On September 8th, 18 npm packages were compromised with malicious code. These packages are very popular. They receive an average of 2 billion downloads every week. If you are not sure whether you are affected, you can run this grep command on your repository to search for the malicious code:
grep -r _0x112fa8 .
If it returns any results, you are in trouble. It's already concerning that this hack was only possible through social engineering, but it targeted the type of person who would be the most vigilant. This is to say, if maintainers of extremely popular npm packages can fall for phishing, you need to exercise extreme vigilance.
But there is also another issue going unnoticed: 2 billion downloads a week. Whenever we run our pipelines, we run npm i
or npm ci
. This is common practice, and it is also how we end up with compromised code, or broken builds when we know that our pre-build code is safe. Before we build our code, we download all packages from the internet. We place our trust in the package manager and hope for the best. But why do we need to redownload code every single time?
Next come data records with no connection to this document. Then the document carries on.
{"compound": "Bi2Te2S", "space_group": "P2_1/m", "method": "r²SCAN+rVV10", "mean force-constant self-term for Bi [N/m]": 73, "mean force-constant self-term for Te [N/m]": 62, "mean force-constant self-term for S [N/m]": 80}
{"compound": "Cu2ZnSiSe2S2", "space_group": "C2", "system": "absolute temperature 300 K", "method": "r2SCAN", "a-axis lattice thermal conductivity [W m-1 K-1]": 5.7, "lattice thermal conductivity along the b axis [W m-1 K-1]": 5.8, "κ_L,c [W m-1 K-1]": 5.9}
{"compound": "alpha-RuP4", "space_group": "P2_1/c", "system": "negative charge carriers (e⁻)", "method": "HSE06+SOC", "Seebeck coefficient α for a doping density of 1e+18/cm³ at 600 K [μV/K]": -725, "Seebeck coefficient α for a doping density of 1e+19/cm³ at 600 K [μV/K]": -527, "Seebeck coefficient α for a doping density of 1e+20/cm³ at 600 K [μV/K]": -331, "Seebeck coefficient α for a doping density of 1e+21/cm³ at 600 K [μV/K]": -148}
{"compound": "γ-BiB3O6", "space_group": "P2_1/c", "method": "r2SCAN", "average frequency weighted by the Bi partial VDOS [cm^-1]": 98, "average frequency weighted by the B partial VDOS [cm^-1]": 842, "average frequency weighted by the O partial VDOS [cm^-1]": 573}
{"compound": "CoAlO3", "space_group": "R-3", "system": "absolute temperature 600 K", "method": "r²SCAN+U", "frequency at 50% cumulative lattice thermal conductivity [cm^-1]": 147, "frequency at 90% cumulative lattice thermal conductivity [cm^-1]": 346}
{"compound": "Sr2GeAsN", "space_group": "P2_1/m", "method": "r2SCAN", "RMS atomic displacement (As, a axis, 298 K) [Å]": 0.105, "root mean square displacement (RMSD) of As along the crystallographic b axis at 298 K [Å]": 0.096, "298 K rms displacement ⟨u_c²⟩^(1/2) of arsenic atoms [Å]": 0.114, "RMS atomic displacement (N, a axis, 298 K) [Å]": 0.091, "root mean square displacement (RMSD) of N along the crystallographic b axis at 298 K [Å]": 0.108, "298 K rms displacement ⟨u_c²⟩^(1/2) of nitrogen atoms [Å]": 0.123}
{"compound": "alpha-BeSO4", "method": "r2SCAN", "total (electronic + ionic) dielectric constant": 4.3}
{"compound": "TaNiAs", "space_group": "Pnma", "method": "r²SCAN+SOC", "remark": "The undoped crystal's own electrons and holes change the coefficient by 10 μV/K or more up to 10²¹ per cm³ at 300 K, up to 10²¹ at 600 K and up to 10²¹ at 900 K, and the second set's often at heavier doping and lower temperature too. Those values hang on the overlap, and on giving electrons and holes the same relaxation time. r2SCAN can close a real gap. HSE06 gives these bands no gap", "undoped thermopower at 300 K with ∇T along c [μV/K]": 59, "undoped thermopower at 600 K with ∇T along c [μV/K]": 47, "undoped thermopower at 900 K with ∇T along c [μV/K]": 31}
{"compound": "NiHfF6", "space_group": "R-3", "method": "r²SCAN+U", "F_vib(50 K) [meV per atom]": 51, "F_vib(100 K) [meV per atom]": 49, "F_vib(200 K) [meV per atom]": 35, "F_vib(298 K) [meV per atom]": 14, "F_vib(600 K) [meV per atom]": -93, "F_vib(1000 K) [meV per atom]": -291}
{"compound": "CsRbHgBr4", "space_group": "P2_1/m", "method": "r²SCAN+rVV10", "remark": "has imaginary modes", "most negative vibrational frequency of the lattice [cm^-1]": -18, "maximum phonon wavenumber [cm^-1]": 188, "highest long-wavelength LO phonon frequency ω_LO [cm^-1]": 188}
{"compound": "WO3", "space_group": "Pbcm", "system": "W 4f7/2", "method": "HSE06", "E_B referred to the valence-band maximum (VBM) [eV]": 32.78}
{"compound": "La5O2NS4", "space_group": "C2/m", "method": "r²SCAN+SOC", "undoped Seebeck coefficient α at 900 K (scattering rate ∝ DOS) [μV/K]": 74}
{"compound": "Ag2TiTeO6", "space_group": "R3", "method": "r²SCAN+SOC", "remark": "The undoped crystal's own electrons and holes change the coefficient by 10 μV/K or more up to 10¹⁸ per cm³ at 900 K, and the second set's often at heavier doping and lower temperature too. Those values hang on the gap, and on giving electrons and holes the same relaxation time. r2SCAN usually makes a gap too narrow. HSE06 gives these bands a gap of 2.41 eV", "900 K intrinsic carrier concentration [per cm³]": 1.5e+17}
{"compound": "BaSrMgSb2", "space_group": "Cmc2_1", "method": "r²SCAN+rVV10 and r²SCAN", "Frohlich constant for electrons": 0.843, "electron polaron binding energy E_p [meV]": 16, "electron effective mass including polaronic renormalisation [m0]": 0.36, "Fröhlich α (holes)": 0.948, "hole polaron stabilization energy [meV]": 18, "polaron mass for holes [m0]": 0.48}
{"compound": "Ag2CdSiS4", "space_group": "I-42m", "system": "at 300 K", "method": "r2SCAN", "lattice contribution to the thermal conductivity [W m-1 K-1]": 0.65, "lattice thermal conductivity without isotope scattering [W m-1 K-1]": 0.65, "lattice thermal conductivity including grain-boundary scattering (100 nm grains) [W m-1 K-1]": 0.55, "thermal diffusivity α (lattice only) [mm²/s]": 0.39, "constant-volume heat capacity [MJ/(m³ K)]": 1.67, "C_v-weighted anharmonic phonon linewidth as % of frequency": 6.2}
{"compound": "Ge3Si13", "space_group": "P1", "method": "r2SCAN", "remark": "signs depend on the cell's orientation", "electronic contribution to the Pockels coefficient r33 [pm/V]": 0.01, "electronic contribution to the Pockels coefficient r22 [pm/V]": 0.01, "electronic contribution to the Pockels coefficient r61 [pm/V]": 0.01, "electronic contribution to the Pockels coefficient r12 [pm/V]": 0.01, "electronic contribution to the Pockels coefficient r51 [pm/V]": 0.00, "electronic contribution to the Pockels coefficient r43 [pm/V]": 0.00}
{"compound": "Ge5Te4S", "space_group": "Imm2", "system": "positive charge carriers (holes)", "method": "r²SCAN+SOC", "remark": "The undoped crystal's own electrons and holes change the coefficient by 10 μV/K or more up to 10¹⁹ per cm³ at 600 K and up to 10¹⁹ at 900 K, and the second set's often at heavier doping and lower temperature too. Those values hang on the gap, and on giving electrons and holes the same relaxation time. r2SCAN usually makes a gap too narrow. HSE06 gives these bands a gap of 0.47 eV", "maximum S²σ/τ at 300 K [×10¹⁰ W/(m K² s)]": 15, "maximum S²σ/τ at 600 K [×10¹⁰ W/(m K² s)]": 48, "maximum S²σ/τ at 900 K [×10¹⁰ W/(m K² s)]": 88}
{"compound": "Sr2Ag2ZrS5", "space_group": "C2/m", "system": "negative charge carriers (e⁻)", "method": "HSE06+SOC", "Seebeck coefficient α for a doping density of 1e+18/cm³ at 900 K [μV/K]": -609, "Seebeck coefficient α for a doping density of 1e+19/cm³ at 900 K [μV/K]": -416, "Seebeck coefficient α for a doping density of 1e+20/cm³ at 900 K [μV/K]": -222, "Seebeck coefficient α for a doping density of 1e+21/cm³ at 900 K [μV/K]": -58}
{"compound": "Ag(AsF6)2", "space_group": "P-1", "method": "r²SCAN+rVV10", "heat of formation [eV atom⁻¹]": -2.11}
{"compound": "PdSe", "space_group": "P42/m", "method": "r2SCAN", "volume [A^3/atom]": 20.1, "measured": "PdSe (P42/mbc): volume = 19.50 Å³/atom (153 K, diffraction)"}
{"compound": "CdBeSe2", "space_group": "I-42d", "system": "absolute temperature 300 K", "method": "r2SCAN", "a-axis lattice thermal conductivity of a single 100 nm grain [W m-1 K-1]": 3.4, "κ_L ∥ b (within one 100 nm grain) [W m-1 K-1]": 3.4, "intragrain lattice thermal conductivity along c for a grain size of 100 nm [W m-1 K-1]": 2.5}
{"compound": "SrPdF4", "space_group": "I4/mcm", "method": "r2SCAN", "square root of the per-axis mean-square displacement (MSD) of Sr at 298 K [Å]": 0.094, "square root of the per-axis mean-square displacement (MSD) of Pd at 298 K [Å]": 0.087, "square root of the per-axis mean-square displacement (MSD) of F at 298 K [Å]": 0.118}
{"compound": "PbSbF7", "space_group": "P-1", "system": "negative charge carriers (e⁻)", "method": "r²SCAN+SOC", "Seebeck coefficient α for a doping density of 1e+18/cm³ at 600 K [μV/K]": -625, "Seebeck coefficient α for a doping density of 1e+19/cm³ at 600 K [μV/K]": -428, "Seebeck coefficient α for a doping density of 1e+20/cm³ at 600 K [μV/K]": -236, "Seebeck coefficient α for a doping density of 1e+21/cm³ at 600 K [μV/K]": -71}
{"compound": "Ho3GaS6", "space_group": "Cmc2_1", "system": "absolute temperature 600 K", "method": "r2SCAN", "median MFP of heat-carrying phonons [nm]": 30, "median group velocity v_g of the heat carriers [km/s]": 2.3, "median phonon lifetime (heat-carrying modes) [ps]": 12}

Close to a decade ago, the programmer who published the left-pad library on NPM decided to delete his code. This was a trivial library that solved a trivial problem. But since thousands of other repositories depended on it, the deletion broke the build process of thousands of other projects. A large part of the tech industry ground to a halt as NPM scrambled to revive the package. None of these projects were downloading left-pad for the first time, why didn't they just cache it?
Why don't we all cache it? Why do we redownload the same packages over and over several times a day with the potential of injecting security vulnerabilities? Why do these packages need to be downloaded 2 billion times a week, when they change only a handful of times? Do we even need the latest versions without vetting them first?
Maybe it is time to revisit this practice. We need to download packages once and reuse them until we manually update them. This is not an unavoidable problem. We can resolve it. There is no need for packages to be downloaded 2 billion times in one week, thrown away, then redownloaded again. It's a waste of bandwidth and a point of entry for security vulnerabilities.